Jangada is the holding company of the Group, which has a 99.99 per cent. interest(1) via its subsidiary, Pedra Branca do Brasil Minercao Ltda ("Pedra Branca"), in the Pedra Branca PGM project (the "Project") located in northeast Brazil.

 

Pedra Branca holds 100 per cent. of the mineral rights in respect of the Project. The Project is an advanced stage PGM exploration project containing what the Directors understand to be the largest PGM resource, as well as being the only pre-development PGM project, in South America.

 

The Group is currently undertaking various exploration and development activities on the Project and intends to undertake further exploratory analysis and drilling activities, where appropriate, over the course of the coming year on the assets to further prove their potential with part of the net proceeds of the fundraise to occur as part of the Company's AIM admission.

 

As a whole, the Board and the Company's senior management have significant experience in establishing, growing, financing and subsequently monetising early stage mineral projects in Brazil and more widely.

 

Note:

(1)   The Company holds 22,574,327 shares (referred to as quotas) of R$1.00 each in Pedra Branca, fully subscribed and of which 19,904,630 shares are paid up to date.

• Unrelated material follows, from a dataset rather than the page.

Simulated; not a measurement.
{"formula": "La3RuBr3", "space_group": "I4_132", "property": "orbital make-up of the electronic states", "method": {"name": "r²SCAN+rVV10, with Löwdin's projections of the states", "program": "our DFT code", "known_error": "In our tests on 61 crystals, our DFT code and VASP agreed within 0.05 eV on a centre and 1 point on a share nine times in ten, but another choice of orbitals often changes a share by 10 to 60% of itself, and typically moves a centre by 0.1 eV, or by 0.3 for an early metal's d and 0.7 for a metal's p."}, "notes": ["Our DFT code projects the states on free atoms' orbitals, made orthogonal by Löwdin's method, and our own script averages over energy, so counts and shares are approximate.", "A shell's centre is the mean energy of the middle 80% of its filled states, over all its element's atoms, and its marks are the means around their 10% and 90% points. Its count includes its share of the bonds, so a formally empty shell has one too.", "Energies are from the Fermi level, and states are counted down to −12 eV, or −17 for La 5d and Br 4p. A shell may have gaps between its marks, so its centre is a mean and needn't be a level. Weight in a distant band can pull a mark far out, and the centre too.", "Densities of states are of both spins, and are converged to about 5%, except beside narrow peaks and in dips. Those at the Fermi level are averaged over about 0.1 eV, so beside a steep edge they take in its tail.", "The rest of the states lies in shells that aren't named, such as most elements' outer s, or in no orbital, as between the atoms. Most metals' empty p shells aren't projected on, so their neighbours' counts and shares take in part of that weight.", "The d shell of La is wide enough to take in part of the neighbours' states, so its weight in the filled states and at the Fermi level can be too high.", "The f shell of La is empty in the free atom, so its count is mixed in from other states, and its weight in the filled states and at the Fermi level depends much on the projection.", "These states are calculated without spin–orbit coupling, which would split Br 4p.", "The remaining notes are on the crystal's structure and ground state.", "A real form can lie above another if it is made at high pressure or temperature. DFT can also misrank two forms, as r²SCAN puts rutile above anatase, and hcp Co above bcc."], "values": {"filled_shells": {"La 5d": {"electrons_per_atom": 1.9, "centre_eV": -2.47, "lower_mark_eV": -5.6, "upper_mark_eV": -0.1}, "La 4f": {"electrons_per_atom": 0.2, "centre_eV": -2.19, "lower_mark_eV": -4.9, "upper_mark_eV": -0.7}, "Ru 4d": {"electrons_per_atom": 7.4, "centre_eV": -2.02, "lower_mark_eV": -2.7, "upper_mark_eV": -1.6}, "Br 4p": {"electrons_per_atom": 5.3, "centre_eV": -5.11, "lower_mark_eV": -5.7, "upper_mark_eV": -4.4}}, "states_at_the_fermi_level_per_eV_per_atom": 0.6, "mean_states_per_eV_per_atom_in_ranges_from_the_fermi_level": {"−1.5 to 0 eV": 0.29, "−0.3 to 0 eV": 0.84, "0 to 0.3 eV": 0.43, "0 to 1.5 eV": 0.57}, "shares_at_the_fermi_level_percent": {"La 5d": 73, "Br 4p": 5, "La 4f": 5, "Ru 4d": 3, "the rest": 14}, "states_at_the_fermi_level_per_eV_per_atom_of_its_element": {"La 5d": 1.02, "La 4f": 0.064, "Ru 4d": 0.12, "Br 4p": 0.073}}, "structure": {"cell": {"a": 12.059}, "sites": [["La", "24g", 0.125, 0.1104, 0.3604], ["Ru", "8a", 0.125, 0.125, 0.125], ["Br", "24h", 0.125, 0.3845, 0.8655]], "relaxed_in": "r²SCAN+rVV10", "starting_structure": "a measured one from the Crystallography Open Database"}, "ground_state": {"method": "r²SCAN+rVV10", "program": "our DFT code", "energy_above_hull_meV_per_atom": 11, "magnetic_order": "none"}, "notes_on_the_results": {"notes": ["Within 1.5 eV of the Fermi level the density of states, per eV and atom and averaged over about 0.1 eV, is highest (1.24) at the upper end of that range. Unaveraged, it is under 0.002, as in a gap or a very light band, from about −1.13 to −0.38 eV.", "The remaining notes are on the crystal's structure and ground state.", "The crystal lies 11 meV per atom above another structure of this formula, one built by analogy with a form of Pr₃RuBr₃, in space group P2_1/m."]}, "run_times": {"this_property": ["Our DFT code, r²SCAN+rVV10 single point with density of states (28 atoms, 4×4×4 k-mesh, 8×8×8 k-mesh for the density of states): 2.0 min on 16 vCPUs (AMD EPYC)."]}}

The remaining one quota of R$1.00 fully subscribed and paid up to date is held by FFA Holding & Mineracao Ltda (which is 99.99 per cent. owned by Mr Azevedo) for the benefit of the Company and in compliance with Brazilian laws which require two quota holders for limited liability companies.

 

DETAILS OF SECURITIES TO BE ADMITTED INCLUDING ANY RESTRICTIONS AS TO TRANSFER OF THE SECURITIES (i.e. where known, number and type of shares, nominal value and issue price to which it seeks admission and the number and type to be held as treasury shares):

 

TBC ordinary shares of £0.0004 each in the Company ("Ordinary Shares")

 

CAPITAL TO BE RAISED ON ADMISSION (IF APPLICABLE) AND ANTICIPATED MARKET CAPITALISATION ON ADMISSION:

 

Capital raised on admission: TBC

Anticipated market capitalisation on admission: TBC

 

PERCENTAGE OF AIM SECURITIES NOT IN PUBLIC HANDS AT ADMISSION:

 

TBC

 

DETAILS OF ANY OTHER EXCHANGE OR TRADING PLATFORM TO WHICH THE AIM COMPANY HAS APPLIED OR AGREED TO HAVE ANY OF ITS SECURITIES (INCLUDING ITS AIM SECURITIES) ADMITTED OR TRADED:

 

N/A

 

FULL NAMES AND FUNCTIONS OF DIRECTORS AND PROPOSED DIRECTORS (underlining the first name by which each is known or including any other name by which each is known):

 

Brian Keith McMaster, aged 46 - Executive Chairman

Luis Mauricio Ferraiuoli de Azevedo, aged 53 - Non-Executive Director

Nicholas Kurt von Schirnding, aged 54 - Independent Non-Executive Director

Louis Emmanuel Castro, aged 58 - Independent Non-Executive Director

 

FULL NAMES AND HOLDINGS OF SIGNIFICANT SHAREHOLDERS EXPRESSED AS A PERCENTAGE OF THE ISSUED SHARE CAPITAL, BEFORE AND AFTER ADMISSION (underlining the first name by which each is known or including any other name by which each is known):

 

Pre Admission

 

Investor Name

Percentage Holding

Mr Brian McMaster(1)(5)

30.0%

Mr Matthew Wood(2)(5)

30.0%

Mr Luis Azevedo(3)(5)

30.0%

Mr Mark Sumner(4)(5)

10.0%

 

Notes:

(1)   Includes those Ordinary Shares held through Mr McMaster's wholly-owned vehicle, Gemstar Investments Limited

(2)   Includes the Ordinary Shares held by Mr Wood in his own name, those held in his wholly-owned vehicle, Whistling Kite Equity Limited, and those held by his close family members

(3)   Held through Mr Azevedo's wholly-owned vehicle, Flagstaff International Investments Ltd

(4)   Held through Mr Sumner's wholly-owned vehicle, Adelheid Holdings LLC

(5)   The above named persons, their respective wholly-owned vehicles and the close family of Mr Wood are deemed to be acting in concert pursuant to the City Code on Takeovers and Mergers

 

Post Admission

 

TBC

 

NAMES OF ALL PERSONS TO BE DISCLOSED IN ACCORDANCE WITH SCHEDULE 2, PARAGRAPH (H) OF THE AIM RULES:

 

N/A

 

(i)         ANTICIPATED ACCOUNTING REFERENCE DATE

(ii)        DATE TO WHICH THE MAIN FINANCIAL INFORMATION IN THE ADMISSION DOCUMENT HAS BEEN PREPARED (this may be represented by unaudited interim financial information)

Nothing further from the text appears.